Each year at the ICML conference a Test of Time award is presented to the authors of an article which, over the past 10 years, has had a significant impact on the ICML community. Previous winners include Random Features for Large-Scale Kernel Machine (2007) and Semi-Supervised Learning Using Gaussian Fields and Harmonic Functions (2003) (the award was referred to as the Classic Paper Prize in 2013).
This year, the article Gaussian Process Optimization in the Bandit Setting: No Regret and Experimental Design will be awarded the ICML 2020 Test of Time award. We at SigOpt would like to congratulate Niranjan Srinivas, Andreas Krause, Sham Kakade, and Matthias Seeger for the recognition of their outstanding work.
Prior to this publication, there was limited theoretical analysis of Bayesian optimization; no precise convergence rates were known to the optimization community. In 2010, even the term Bayesian optimization was still uncommon, with terms such as sequential kriging optimization or Gaussian process optimization more prevalent. Through a clever reformulation of Bayesian optimization as a multi-armed bandit problem, the authors were able to derive convergence rates for the popular upper confidence bound (UCB) acquisition function. These rates were important for their novelty and for their breadth; the authors provided convergence rates for different classes of objective functions, and they subdivided these convergence rates for different classes of kernels.
Like all great theoretical results, the proof’s elegant, yet straightforward, presentation provided greater insights into the problem itself. Srinivas et al. characterized convergence rates exclusively in terms of a single parameter gamma, which measured UCB’s total information gain. They then showed that for different classes of kernels, gamma itself could be bounded by the spectral decay of the kernel—itself known as function of kernel smoothness—for many existing kernels (the paper itself considered the linear, squared exponential, and Matern kernels). This modularity in gamma lent the proof a great degree of flexibility, allowing others to simply extend it by plugging in a new gamma for a new kernel. Furthermore, their proof techniques drew from a wide range of mathematics, ranging from bandit problems to experimental design, which sparked new Bayesian optimization research directions.

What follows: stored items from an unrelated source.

Cu -8.062 5.753 -3.968
In -4.108 5.799 -4.028
Se -10.004 7.222 -4.021
Cu -4.076 11.48 -4.024
In -0.03 11.487 -3.992
Cu -0.012 5.806 -3.932
Se -6.238 7.29 -3.939
Se -10.209 12.912 -3.867
Se -2.168 12.952 -3.875
Se -8.105 4.224 -2.115
Se -0.017 4.225 -2.1
Se -4.05 9.971 -2.124
Ga -6.091 14.317 -2.06
Ga -10.114 8.642 -2.009
Ga -2.018 8.611 -2.027
Cu -2.039 2.899 -1.933
Se -4.074 4.232 -1.919
Cu -6.085 8.637 -1.943
Se -8.098 10.002 -1.939
Se 0.032 9.951 -1.88
Cu -10.102 14.359 -1.923
Cu -4.046 5.726 -0.02
In -8.076 5.75 0.012
Se -10.239 7.227 -0.021
Se -2.14 7.217 -0.013
Cu -8.065 11.471 -0.019
Se -6.175 12.969 -0.021

Cu in place of one Se atom (Cu19Ga6In12Se35, charge -1), loosely relaxed in r2SCAN:
72
Lattice="0 11.4922 0 4.0352 0 -12.1763 -12.1607 5.7461 0.0171" pbc="T T T"
Se 2.107 1.501 -12.161
In -4.046 5.759 -12.152
Se -1.91 7.263 -12.164
In -0.005 11.44 -12.155
Cu -4.049 11.502 -12.122
Cu 3.995 11.487 -12.096
Se -5.95 12.997 -12.097
Se -0.006 4.236 -10.298
Cu -2.033 2.884 -10.222
Ga 2.026 2.875 -10.157
Cu -6.026 8.559 -10.217
Se -8.064 9.931 -10.164
Se -4.037 9.985 -10.231
Se -8.134 15.665 -10.22
Cu 2.076 8.473 -10.102
Ga -2.022 8.615 -10.124
Ga -6.069 14.353 -10.085
Se -4.034 4.236 -10.02
Se 0.068 9.907 -10.004
Se -5.908 7.193 -8.252
Se 1.955 1.458 -8.151
In 0.028 5.776 -8.199
Cu -7.758 11.294 -8.237
Cu 0.02 11.47 -8.162
Se -1.848 12.986 -8.245
In -7.997 5.729 -8.121
Cu -4.003 5.747 -8.13
Se 2.342 6.994 -8.076
Se -2.113 7.262 -8.075
In -3.951 11.465 -8.056
Se -6.106 13 -8.041
In -6.756 9.233 -6.611
Cu -9.076 10.484 -6.392
Se -4.145 4.354 -6.171
Se -0.149 10.058 -6.208
Cu 1.775 2.611 -6.085
In -1.971 2.922 -6.042
Cu -2.137 8.645 -6.039
Se -4.143 10.014 -5.962
Cu -6.049 14.344 -5.98
Se 0.243 4.429 -5.941
In -10.129 14.349 -5.945
Se -7.979 15.832 -5.914
Se -6.327 7.482 -4.158
In -4.275 5.932 -4.067
In -8.355 11.335 -4.147
Cu -4.13 11.483 -4.058
Cu -8.005 5.806 -3.975
Cu 0.003 5.839 -3.956
Se -10.023 7.2 -4.023
Se -1.975 7.244 -4.048
In -0.046 11.471 -4.004
Se -6.077 12.925 -4.015
Se -2.196 12.935 -3.907
Se -10.349 13.123 -3.693
Se -0.035 4.198 -2.175
Se -8.087 4.274 -2.109
Se -4.104 9.97 -2.131
Ga -6.08 14.33 -2.062
Cu -2.09 2.903 -1.976
Se -4.098 4.291 -1.97
Ga -10.117 8.627 -2.001
Cu -6.152 8.601 -2.032
Ga -2.065 8.63 -2.032
Se -8.142 9.996 -1.81
Se -0.061 10.026 -1.828
Cu -10.136 14.524 -1.782
In 0.02 5.764 -0.088
Cu -4.062 5.734 -0.037
Se -10.263 7.197 -0.025
Se -2.145 7.223 -0.012
Se -6.167 12.973 -0.005

Cu in place of one Se atom (Cu19Ga6In12Se35, charge -3), loosely relaxed in r2SCAN:
72
Lattice="0 11.4922 0 4.0352 0 -12.1763 -12.1607 5.7461 0.0171" pbc="T T T"
Cu -8.066 5.842 -12.153
Cu -0.013 5.765 -12.164
Se -5.966 12.941 -12.133
Se 2.186 1.598 -12.049
In -7.999 11.002 -11.945
Cu 2.014 8.662 -10.446
Se -8.074 15.701 -10.35
Se -4.106 9.998 -10.306
Cu -2.043 2.865 -10.237
Se -0.017 4.23 -10.249
Ga -6.017 14.354 -10.218
Se -4.014 4.278 -10.07
Ga -2.084 8.615 -10.148
Se -0.036 9.965 -10.115
Cu -6.219 8.713 -10.044
Ga 2.026 2.884 -9.929
Se -8.246 9.978 -9.17
Se 2.046 7.527 -8.295
In -8.014 5.673 -8.212
Cu -3.983 5.75 -8.154
In 0.091 5.814 -8.165
Se -5.919 7.147 -8.201
Cu -0.17 11.373 -8.183
Se -1.967 12.951 -8.249
Se 1.835 1.208 -8.146
Se -2.116 7.273 -8.078
In -4.102 11.41 -8.065
Se -6.101 13.14 -8.083
Cu -8.157 12.055 -7.784
Cu -8.809 10.026 -6.736
Se -3.972 4.351 -6.187
Se 0.546 4.301 -6.054
Se -0.286 10.104 -6.14
In -1.771 2.897 -6.041
Cu -9.983 8.07 -6.045
In -6.943 8.482 -6.014
Cu -2.274 8.656 -6.037
In 1.951 8.77 -5.989
Se -4.338 9.923 -5.981
Cu -5.944 14.437 -6.004
Se -7.944 15.851 -5.947
In -8.095 11.575 -4.835
Cu 0.142 5.818 -4.141
Se -1.857 7.245 -4.089
Cu -4.075 11.414 -4.126
Se -5.926 13.014 -4.054
In -4.001 5.745 -3.983
Cu -7.96 5.704 -3.934
Se -9.98 7.057 -3.927
In -0.063 11.474 -3.93
Se -2.198 12.925 -3.902
Se -10.176 13.057 -3.865
Se -6.107 7.19 -3.805
Se -0.005 4.19 -2.393
Se -8.113 10.11 -2.178
Se -8.104 4.216 -2.06
Ga -10.093 8.731 -2.105
Se -4.024 9.999 -2.136
Ga -2.023 8.55 -1.988
Ga -6.066 14.347 -2.044
Cu -1.984 2.871 -1.949
Se -4.026 4.21 -1.852
Cu -6.135 8.754 -1.942
Cu -10.142 14.386 -1.856
Se -0.01 9.972 -1.821
Se -2.048 7.108 -0.073
Cu -8.114 11.424 -0.142
In -8.143 5.836 -0.002
Se -5.953 7.269 0.008
Se -10.254 7.415 0.013
In -3.994 11.55 -0.023
Se -6.194 12.959 -0.036

Cu in place of one Ga atom (Cu19Ga5In12Se36, charge -2), relaxed in r2SCAN:
72
Lattice="0 11.4922 0 4.0352 0 -12.1763 -12.1607 5.7461 0.0171" pbc="T T T"
Se 2.151 1.477 -12.153
Cu -8.067 5.744 -12.133
In -4.172 5.79 -12.148
Se -1.936 7.21 -12.129
Se -5.977 12.949 -12.123
Se -0.009 4.223 -10.28
Cu -6.113 8.588 -10.262
Se -4.088 9.964 -10.287
Se -8.139 15.696 -10.26
Cu -2.034 2.877 -10.225
Cu 1.989 8.622 -10.228
Ga 2.036 2.864 -10.146
Ga -2.054 8.608 -10.144
Ga -6.094 14.345 -10.135
Se -4.055 4.211 -10.033
Se -8.107 9.989 -10.044
Se -0.018 9.979 -10.043
Se -5.971 7.218 -8.254
Se 2.137 7.202 -8.271
Se -1.909 12.952 -8.259
Cu -4.063 5.747 -8.172
Cu -8.098 11.489 -8.156
In -4.056 11.474 -8.161
Cu 0.013 11.492 -8.157
Se 1.905 1.506 -8.114
In -8.109 5.742 -8.15
In -0.009 5.734 -8.146
Se -2.159 7.248 -8.103
Se -6.197 12.988 -8.093
Se -4.157 4.35 -6.197
Se -8.237 10.113 -6.178
Se -0.125 10.08 -6.203
In -2.014 2.868 -6.052
Cu -10.126 8.578 -6.053
Cu -2.051 8.618 -6.091
In -10.139 14.358 -6.05
Cu -6.066 14.352 -6.082
In -6.119 8.615 -6.048
Se -7.984 15.824 -5.959
Se 0.122 4.353 -5.947
Se -3.965 10.097 -5.946
Se -9.995 7.272 -4.052
Se -1.924 7.264 -4.081
Se -5.969 13.01 -4.061
Cu -0.042 5.741 -3.956
Cu -8.156 5.754 -4.014
In -4.062 5.756 -3.99
Cu -4.068 11.512 -3.987
In 0.096 11.545 -4.018
Se -6.215 7.2 -3.857
In -8.099 11.447 -3.901
Se -10.264 12.936 -3.88
Se -2.133 12.936 -3.884
Se -8.134 4.239 -2.111
Se 0.011 4.195 -2.15
Cu -10.12 8.617 -2.058
Se -4.058 9.971 -2.124
Ga -2.008 8.63 -2.047
Ga -6.104 14.385 -2.042
Cu -1.991 2.911 -1.947
Se -4.051 4.22 -1.876
Cu -6.093 8.661 -1.911
Se -8.115 9.937 -1.857
Se 0.016 9.986 -1.888
Cu -10.132 14.359 -1.921
In -0.018 5.69 -0.1
Se -10.27 7.26 -0.06
Cu -4.049 5.743 0.002
Se -2.151 7.247 -0.036
Cu -8.083 11.469 -0.032
In -4.045 11.503 -0.002
Se -6.197 12.992 -0.027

Fun fact: A preliminary version of the paper was presented as a poster at the 2009 NeurIPS workshop on Active Learning and Experimental Design, the first ML workshop to have Bayesian optimization as a keyword. I (Ruben) was one of the organizers and we considered promoting the presentation to a contributed talk. At the end, the schedule was too tight. Furthermore, we had already invited two of the authors to give a talk (Andreas Krause and Matthias Seeger) even before the workshop was accepted.
UCB is still used in Bayesian optimization today, and its continued popularity should be largely credited to this outstanding work, which has over 1000 citations at the time of writing. For more information, we refer you to the award and the paper itself. Congratulations again to the authors for this recognition of their outstanding contribution to the community.